(Action item): For the listing below, give the count of lines containing "undecided", and no other text.

(Data for this task):
r2SCAN+rVV10 gives the reaction O-H* + Mo(cht)(CO)3 → O-Mo(CO)3(cht·H)* (Mo(cht)(CO)3 = tricarbonyl(cycloheptatriene)molybdenum) at a full inhibitor layer of acetic acid (bound by AcOH + OH* → C2H3O2* + H2O; 3.4 per nm²), less one molecule per cell, on amorphous SiO2 with 4.1 OH/nm² (in-plane cell area 1.45 nm²) (remark: one patch of a glass that a learned potential made; the slab has a lower form) a d_TS(H–C), reacting atoms of 1.37 Å, a d_TS(Mo–O), reacting atoms of 2.24 Å, a d_TS(O–H), reacting atoms of 1.21 Å and a d_TS(Mo–C), reacting atoms of 3.31 Å.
Calculated properties

Mg2Ni10As3P (C2); HSE03 (remark: doubtful: it includes the strain energy of another functional's geometry); alloy formation enthalpy from the Immm parent compounds MgNi5P2 and MgNi5As2 2.749 meV per atom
Task: estimate the r2SCAN+rVV10 result for AgMg3Se4 (I-42m, No. 121).
Answer: intermediate-to-maximum principal plasma frequency ratio 1, fraction of incident solar radiation absorbed by a flat surface 80 %, visible light transmittance of a film 10 nm thick 94 %, plasmonic figure of merit −ε′/ε″ at 633 nm 0.00, 633 nm reflectivity 8 % and difference in reflectivity between polarization directions at a wavelength of 633 nm 6 points

Q: What does r2SCAN+U give for RbO3 (P21/c, No. 14)?
A: The computed energy gap is 1.65 eV.

Q: What does r2SCAN+rVV10 give for CsGaS2-mC16?
A: The net magnetic moment μ is 0.00 Bohr magnetons per atom.

Q: What does r2SCAN give for Zr3BN (Cmcm, No. 63)?
A: The V/N is 15.0 Å³/atom.

Task: estimate the r2SCAN result for Hf4BN2 (Cmcm).
Answer: spectral width of the hyperbolic region 0.00 eV, chroma √(a*² + b*²) 8, color coordinate L* 75, redness (a*) 3, color coordinate b* 8 and smallest principal plasma frequency ħω_p 2.80 eV

Task: estimate the r2SCAN+D4 result for Ac2Ge2Te (10-14) (R-3m, No. 166).
Answer: surface energy per unit area 0.86 J/m2

Q: What does DD-r2SCANH give for ScAl3N4 (Amm2, No. 38)?
A: The computed energy gap is 4.86 eV.

Q: What does r2SCAN give for ZnMo8O10 (I41md)?
A: The crystal density is 7.64 g/cm^3, the formation energy ΔEcp relative to the most competing phases is -13 meV/atom, the cohesive energy of the solid is 5.64 eV atom⁻¹ and the density of states at the Fermi level is 0.10 per eV per atom.

Experimentally, FeAl (Pm-3m) has a Young's modulus of 260 GPa.
Task: estimate the r2SCAN result for FeAl (P4/mmm, No. 123).
Answer: G-modulus 57 GPa and modulus of elasticity 146 GPa

In the lab, SrAg2Si2 (I4/mmm) shows a density of 5.94 g/cm³ (ThCr2Si2 type, X-ray density, X-ray diffraction).
Task: estimate the r2SCAN result for SrAg2Si2 (I4/mmm, No. 139).
Answer: crystal density 5.92 g/cm^3, formation energy ΔEcp relative to the most competing phases 7 meV/atom and density of states at the Fermi level 0.27 per eV per atom

Task: estimate the r2SCAN+rVV10 result for Be2Ge2SbP3 (C2, No. 5).
Answer: net magnetic moment μ 0.00 Bohr magnetons per atom

Q: What does r2SCAN give for garnet-type Ca3Ge3V2O12?
A: The crystal density is 4.48 g/cm^3, the formation energy ΔEcp relative to the most competing phases is -40 meV/atom and the cohesive energy of the solid is 5.68 eV atom⁻¹.

Q: What does r2SCAN give for Ir3S8 (R-3, No. 148)?
A: The net magnetic moment μ is 0.00 Bohr magnetons per atom.

Q: What does r2SCAN give for Zr3ZnC (Cmcm, No. 63)?
A: The phonon-limited electrical resistivity at 300 K in the lowest-resistivity direction is 35.32 uOhm cm.

Task: estimate the r2SCAN result for Co2AlO4 (Imma, No. 74).
Answer: net magnetic moment μ 0.00 Bohr magnetons per atom

Q: What does phonons alone in r2SCAN, at 300 K give for Sr2Cu5Al5 (Cmmm, No. 65) (spin-orbit: if heavy)?
A: The ρph(300 K) from r2SCAN with any SOC correction is 17.13 uOhm cm and the electronic mean free path ℓ at T = 300 K from r²SCAN, with any spin–orbit coupling correction included is 8.9 nm.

r²SCAN predicts that Co-doped Σ5 (210)[001] symmetric tilt grain boundary in fcc Rh (substituting for Rh, 6.19 solute atoms per nm²) has a nearest-neighbour Co–Rh spacing (minimum) of 2.29 Å, a Bader-analysis charge state of the cobalt solute (negative = electrons gained) of 0.43 e, a solute-induced expansion normal to the boundary (relative to the clean boundary) of -0.21 Å and a magnetic moment of the Co solute of 2.14 μ_B.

First-principles data

Y<sub>4</sub>Hf<sub>3</sub>O<sub>12</sub> (#2) by GGA-PBE → magnetic moment per atom 0.00 μB/atom
ZrFe<sub>2</sub>Co<sub>3</sub> (#191) by r²SCAN → magnetic moment per atom 1.55 μB/atom
CaAgVO<sub>4</sub> (#74) by r²SCAN+U → magnetic moment per atom 0.00 μB/atom
Sc<sub>4</sub>Ta<sub>3</sub>N<sub>5</sub> (#164) by GGA-PBEsol → magnetic moment per atom 0.00 μB/atom
SrCu<sub>4</sub>As<sub>2</sub> (#166) by LDA → magnetic moment per atom 0.00 μB/atom
copper thiochromite (#11) by GGA-PBE → magnetic moment per atom 0.71 μB/atom [experiment: CuCr2S4 (spinel, Fd-3m): saturation moment per atom = 0.654 μB (4 K)]
Li2BeP4O12 (P-421c) by HSE06 → magnetic moment per atom 0.00 μB/atom
zinc telluride by GGA-PBE → magnetic moment per atom 0.00 μB/atom
Al<sub>2</sub>(BO<sub>3</sub>)F<sub>3</sub> (#155) by r²SCAN+rVV10 → magnetic moment per atom 0.00 μB/atom
Ba<sub>2</sub>NiFeO<sub>6</sub> (#166) by r²SCAN (remark: the magnetic order is undecided) → magnetic moment per atom 0.40 μB/atom
YFe<sub>3</sub>Co<sub>2</sub> (#191) by r²SCAN → magnetic moment per atom 1.80 μB/atom
lithium indium diselenide (#33) by r²SCAN+rVV10 → magnetic moment per atom 0.00 μB/atom
NdAuSb2 (P4/nmm) by r²SCAN+rVV10 (remark: 4f moments left out) → magnetic moment per atom 0.00 μB/atom
lead metagermanate (#13) by r²SCAN → magnetic moment per atom 0.00 μB/atom
HfMnFeAl (#216) by r²SCAN (remark: the magnetic order is undecided) → magnetic moment per atom 1.01 μB/atom
Mg(OH)<sub>2</sub>·H<sub>2</sub>O (#8) by vdW-DF-cx → magnetic moment per atom 0.00 μB/atom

We ran r²SCAN on Ca2Pt2Ge [Fdd2] and found that its shortest Pt–Ge bond length is 2.50 Å and its shortest Ca–Pt bond length is 3.03 Å.
When ZrMoSi [Pnma] is calculated with r²SCAN, the V_zz at the Zr nucleus is 2.72 ×10²¹ V/m², the EFG asymmetry parameter η at the Zr site is 0.17, the absolute value of the nuclear quadrupole coupling constant of zirconium is 11.6 MHz, the max. NQR freq. (Zr) is 3.45 MHz, the V_zz at the Mo nucleus is 6.43 ×10²¹ V/m² and the EFG asymmetry parameter η at the Mo site is 0.94.
We ran r2SCAN+U on ZnCoAl4O8 [F-43m] and found that its average Zn Bader charge is 1.33 e, its average Co Bader charge is 1.37 e, its average Al Bader charge is 2.58 e and its average O Bader charge is -1.63 e.
We ran r²SCAN on BaIr2GeP [I4mm] and found that its barium 5p occupation number per atom is 6.0, its barium 5p band centre (filled states only, Fermi level at zero) is -14.34 eV, its iridium 5d occupation number per atom is 8.0, its iridium 5d band centre (filled states only, Fermi level at zero) is -3.70 eV, its germanium 4s occupation number per atom is 1.6 and its germanium 4s band centre (filled states only, Fermi level at zero) is -9.19 eV.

With r2SCAN, we obtain for β-Ga2O3:H (C2/m, [H] = 9.5×10²⁰ cm⁻³, on 1.67% of O sites) (periodically repeated neutral dopants, site with 3 Ga neighbors (1 tetrahedrally coordinated), r2SCAN lattice constants of the pristine host, site symmetry m, no SOC) (remark: the same calculation in HSE06 missed its lab check; another form is close in energy, and other methods may prefer it) a m*_opt (electrons) of 0.519 mₑ and an unscreened plasma energy ħω_p of 1.59 eV.
With LAK on r2SCAN geometries, we obtain for heavily doped InP (F-43m) with 1.56% substitution of P by S ([S] = 3.1×10²⁰ cm⁻³) (periodically arranged neutral impurities, cell dimensions from r2SCAN+rVV10 for the undoped crystal, no spin-orbit interaction) (remark: the same calculation in HSE06 missed its lab check; the sampled k-points may miss some valleys) a m*_opt (electrons) of 0.276 mₑ and an unscreened plasma energy ħω_p of 1.24 eV.
With LAK on r2SCAN geometries, we obtain for ZnO:Mo (P63mc, [Mo] = 1.2×10²¹ cm⁻³, 2.78% of Zn sites) (neutral dopant in a 3m configuration, repeated periodically, cell clamped at the dopant-free r2SCAN lattice, SO coupling ignored) (remark: the same calculation in HSE06 missed its lab check) a m*_opt (electrons) of 0.606 mₑ and an unscreened plasma energy ħω_p of 2.31 eV.
With TASK on r2SCAN geometries, we obtain for Si3Ge (P-4m2) containing 1.5×10²¹ Bi atoms/cm³ in place of 12.5% of the Ge atoms (ordered alloy, periodic dopants in charge state q = 0, undoped lattice parameters from r2SCAN, w/o SOC) (remark: the same calculation in HSE06 missed its lab check; the sampled k-points may miss some valleys) a m*_opt (electrons) of 0.434 mₑ and an unscreened plasma energy ħω_p of 2.19 eV.
Calculations on 4H-SiC (P63mc) doped with 7.6×10²⁰ cm⁻³ N (1.56% of the C sublattice) (periodic neutral impurity centers of 3m symmetry, pseudo-cubic site with a first shell of 4 Si, pristine r2SCAN lattice vectors, non-SOC calculation) with LAK on r2SCAN geometries (remark: the same calculation in HSE06 missed its lab check; another form is close in energy, and other methods may prefer it) yield a m*_opt (electrons) of 0.435 mₑ and an unscreened plasma energy ħω_p of 1.55 eV.
With HSE06 on r2SCAN geometries, we obtain for R3m InGaZnO4 with 25% of the Ga atoms replaced by Ta (3.1×10²¹ cm⁻³) (crystal with separate Ga and Zn layers, neutral dopants in a periodic supercell, undoped r2SCAN lattice parameters, without SOC) (remark: this method missed its lab check; the mass is rough, as the band is strongly mixed; dopant states pin the Fermi level, so the carrier count is an estimate) a m*_opt (electrons) of 0.817 mₑ and an unscreened plasma energy ħω_p of 2.75 eV.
PBEsol gives Sc5PAs4 (Immm) an atomic volume of 19.5 Å3/atom.

LDA predicts that Ag2In4BiSbTe4 (C222, No. 21) has an atomic volume of 33.4 Å3/atom.

PBEsol gives Ir4CuAl2Ga (Fmm2, No. 42) an atomic volume of 13.3 Å3/atom.

EAM (force field) predicts that CoPt2Cu4 (P1, No. 1) has an atomic volume of 12.0 Å3/atom.

HSE06 gives LuAgTe2 (P-421m) an atomic volume of 28.9 Å3/atom.

r2SCAN predicts that AgCrTe2 (R-3m) has an atomic volume of 28.8 Å3/atom.

r2SCAN predicts that Zr6FeSn2 (P-62m, No. 189) has an atomic volume of 21.4 Å3/atom.

r2SCAN gives V3W5 (Im-3m, No. 229) an atomic volume of 14.9 Å3/atom.

PET-OMat-S (machine-learned potential) predicts that HfTa4Ir5 (P4/mmm, No. 123) has an atomic volume of 16.4 Å3/atom.

PBEsol predicts that AuO (C2/c, No. 15) has an atomic volume of 15.9 Å3/atom.

r2SCAN gives ordered Mg0.2Hg0.8S0.6Se0.4 (F222, No. 22) an atomic volume of 26.8 Å3/atom.

PBEsol gives RhNiCuZn (F-43m, No. 216) an atomic volume of 12.1 Å3/atom.

PET-MAD-S 1.6+D3(BJ) (machine-learned potential) gives AlGaGe2S6 (P312) an atomic volume of 20.1 Å3/atom.

PBEsol predicts that BaSrZn4AlSn3 (I212121) has an atomic volume of 23.2 Å3/atom.

SevenNet-l3i5 (machine-learned potential) gives Sc2Ni2Zn (Immm) an atomic volume of 16.1 Å3/atom.

r2SCAN predicts that ScPd7Ge2 (I4/mmm, No. 139) has an atomic volume of 16.1 Å3/atom.

PBEsol gives Hf4GePN2 (P-6m2, No. 187) an atomic volume of 14.6 Å3/atom.

PBEsol predicts that Sc3Fe2Cu (P4/mmm, No. 123) has an atomic volume of 15.2 Å3/atom.

PBEsol gives ordered Sn0.25Ge0.5Si0.25SeS (P2, No. 3) an atomic volume of 25.8 Å3/atom.

PBEsol predicts that MgCuSiO4 (Imma, No. 74) has an atomic volume of 9.6 Å3/atom.

HSE06 gives LaFeCoB2 (I-4m2, No. 119) an atomic volume of 13.3 Å3/atom.

r2SCAN gives Cs3Rb2AuBi2 (R-3m, No. 166) an atomic volume of 45.4 Å3/atom.

r2SCAN predicts that ordered Ta0.5Nb0.5W2 (P-1, No. 2) has an atomic volume of 16.5 Å3/atom.

PET-OMat-S (machine-learned potential) gives Zr2FeSi2 (P4/mbm) an atomic volume of 16.3 Å3/atom.

HSE06 predicts that Ga2BP3 (P3m1, No. 156) has an atomic volume of 17.4 Å3/atom.

r2SCAN predicts that MnCu4In (P63mc) has an atomic volume of 13.7 Å3/atom.

r2SCAN predicts that ZrW4Mo5 (P4/mmm, No. 123) has an atomic volume of 16.3 Å3/atom.

rVV10 predicts that SbAsTe3 (Pnma, No. 62) has an atomic volume of 33.0 Å3/atom.

r2SCAN gives ordered Cd0.5Hg0.5S (Fdd2, No. 43) an atomic volume of 25.8 Å3/atom.

PBEsol gives SmNi2Ge2 (I4/mmm) an atomic volume of 16.3 Å3/atom.

PET-OMat-S (machine-learned potential) predicts that Ti4Mo2NiRh (P4/mmm) has an atomic volume of 14.9 Å3/atom.

PBEsol gives HfTa (Pm-3m, No. 221) an atomic volume of 19.3 Å3/atom.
DFT results

Compound & Theory & Remark & Thermodynamic energy threshold E$_{thr}$ at 0 K [eV] \\
\hline
gas-phase dissociative ionization e⁻ + BCl2(NHMe) → BCl2⁺ + NHMe + 2 e⁻ & ωB97M-V//ωB97X-D3(BJ) & not checked against measurements & 12.88 \\
ion-pair production in the gas phase (e + NbO(OH) → Nb(OH)⁺ + O⁻ + e) & CCSD(T)//ωB97X-D3(BJ) & not checked against measurements; some of this molecule's thresholds have a large triples correction & 12.72 \\
the gas-phase dissociative electron attachment e⁻ + InHMe2 → InMe2 + H⁻ & B2GP-PLYP-D3(BJ)//ωB97X-D3(BJ) & not checked against measurements & 2.40 \\
gas-phase ion-pair formation e⁻ + Mo(NtBu)(NMe2)2 → Mo(NtBu)(NMe2)⁺ + NMe2⁻ + e⁻ & B2GP-PLYP-D3(BJ)//ωB97X-D3(BJ) & not checked against measurements; a ground state's spin is unsure; spin-contaminated & 9.21 \\
dissociative electron ionisation of an isolated SeOBr molecule giving neutral SeBr, O⁺ and 2 outgoing electrons & B2GP-PLYP-D3(BJ)//ωB97X-D3(BJ) & not checked against measurements & 17.43 \\
the gas-phase dissociative electron attachment e⁻ + TiCpCl2 → TiCpCl⁻ + Cl & B2GP-PLYP-D3(BJ)//ωB97X-D3(BJ) & not checked against measurements; a ground state's spin is unsure & 3.97 \\
the gas-phase dissociative electron attachment e⁻ + GeEtCl3 → GeCl3 + C2H5⁻ & B2GP-PLYP-D3(BJ)//ωB97X-D3(BJ) & not checked against measurements & 3.60 \\
gas-phase dissociative electron attachment e⁻ + SiMeCl3 → SiMeCl2⁻ + Cl & B2GP-PLYP-D3(BJ)//ωB97X-D3(BJ) & not checked against measurements & 2.61 \\
dissociative electron ionisation of an isolated HfH$_3$Cl molecule giving neutral HfH$_2$Cl, H⁺ and 2 outgoing electrons & B2GP-PLYP-D3(BJ)//ωB97X-D3(BJ) & not checked against measurements & 16.85 \\
gas-phase electron-impact dissociative ionization InH$_2$(NH$_3$) + e⁻ → NH$_3$⁺ + InH$_2$ + 2e⁻ & B2GP-PLYP-D3(BJ)//ωB97X-D3(BJ) & not checked against measurements & 10.63 \\
the gas-phase dissociative ionization e⁻ + GaMe2(NHtBu) → GaMe2⁺ + NHtBu + 2 e⁻ & ωB97M-V//ωB97X-D3(BJ) & not checked against measurements & 9.58 \\
gas-phase dissociative electron attachment e⁻ + ZnMe(GeH3) → Zn(GeH3) + CH3⁻ & CCSD(T)//ωB97X-D3(BJ) & not checked against measurements & 3.03 \\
Simulation summary

r²SCAN+rVV10 predicts that rhombohedral Hg<sub>2</sub>TeSe (#160) has a bulk modulus of 47 GPa. As measured, InSe (phase not stated) has a bulk modulus of 24 GPa. r²SCAN+rVV10 gives trigonal indium monoselenide (#164) a bulk modulus of 28 GPa. DFT (PBEsol) gives orthorhombic Mg<sub>3</sub>PdCu (#63) a bulk modulus of 67 GPa. r2SCAN meta-GGA gives tetragonal Ni<sub>2</sub>PtGa (#123) a bulk modulus of 212 GPa. Measurements on Sr2IrO4 (I41/acd) find a bulk modulus of 162 GPa (20 K, synchrotron powder XRD in a diamond anvil cell with helium). r2SCAN meta-GGA gives Ruddlesden-Popper distrontium iridium tetroxide a bulk modulus of 142 GPa. r2SCAN meta-GGA gives KPdSn2 (Cmcm) a bulk modulus of 31 GPa. r2SCAN meta-GGA gives tetragonal CsRh<sub>2</sub>As<sub>2</sub> (#139) a bulk modulus of 52 GPa. r2SCAN meta-GGA predicts that CuZn3InS5 (P1) has a bulk modulus of 76 GPa. r2SCAN meta-GGA predicts that tetragonal Cd<sub>5</sub>TeS<sub>4</sub> (#82) has a bulk modulus of 55 GPa. DFT (PBEsol) gives Ti8C2N3 (C2/m) a bulk modulus of 194 GPa. r²SCAN+rVV10 predicts that tetragonal MnCd<sub>4</sub>In<sub>8</sub>Sn<sub>3</sub>As<sub>16</sub> (#119) has a bulk modulus of 58 GPa. Experimentally, VN (Fm-3m) has a bulk modulus of 267.7 GPa (film, from elastic constants measured by line-focus acoustic microscopy). r2SCAN meta-GGA gives WC-type vanadium nitride (#187) a bulk modulus of 358 GPa.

antiperovskite Yb₃SnO by PBEsol -> f-electron excitation energy to the unoccupied bands in the Hubbard-I approximation 0.6 eV
Na3SmBr6 [R-3] by PBEsol -> f-electron excitation energy to the unoccupied bands in the Hubbard-I approximation 7.5 eV
Gd1 H1 Se1 [P6̄m2] by PBEsol -> f-electron excitation energy to the unoccupied bands in the Hubbard-I approximation 8.9 eV
Bi4 O9 Sm2 [P2₁2₁2] by PBEsol -> f-electron excitation energy to the unoccupied bands in the Hubbard-I approximation 6.3 eV
Eu1 F6 Si1 [R3̄m] by PBEsol -> f-electron excitation energy to the unoccupied bands in the Hubbard-I approximation 4.6 eV
Er2Se2S [Immm] by PBEsol -> f-electron excitation energy to the unoccupied bands in the Hubbard-I approximation 5.9 eV
Tm2TeS2 [Immm] by PBEsol -> f-electron excitation energy to the unoccupied bands in the Hubbard-I approximation 6.0 eV
In1 Se14 Sm6 Tl7 [R3̄] by PBEsol -> f-electron excitation energy to the unoccupied bands in the Hubbard-I approximation 6.5 eV
uranium diarsenide [P4/nmm] by PBEsol -> f-electron excitation energy to the unoccupied bands in the Hubbard-I approximation 3.5 eV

(Result for this exercise): 2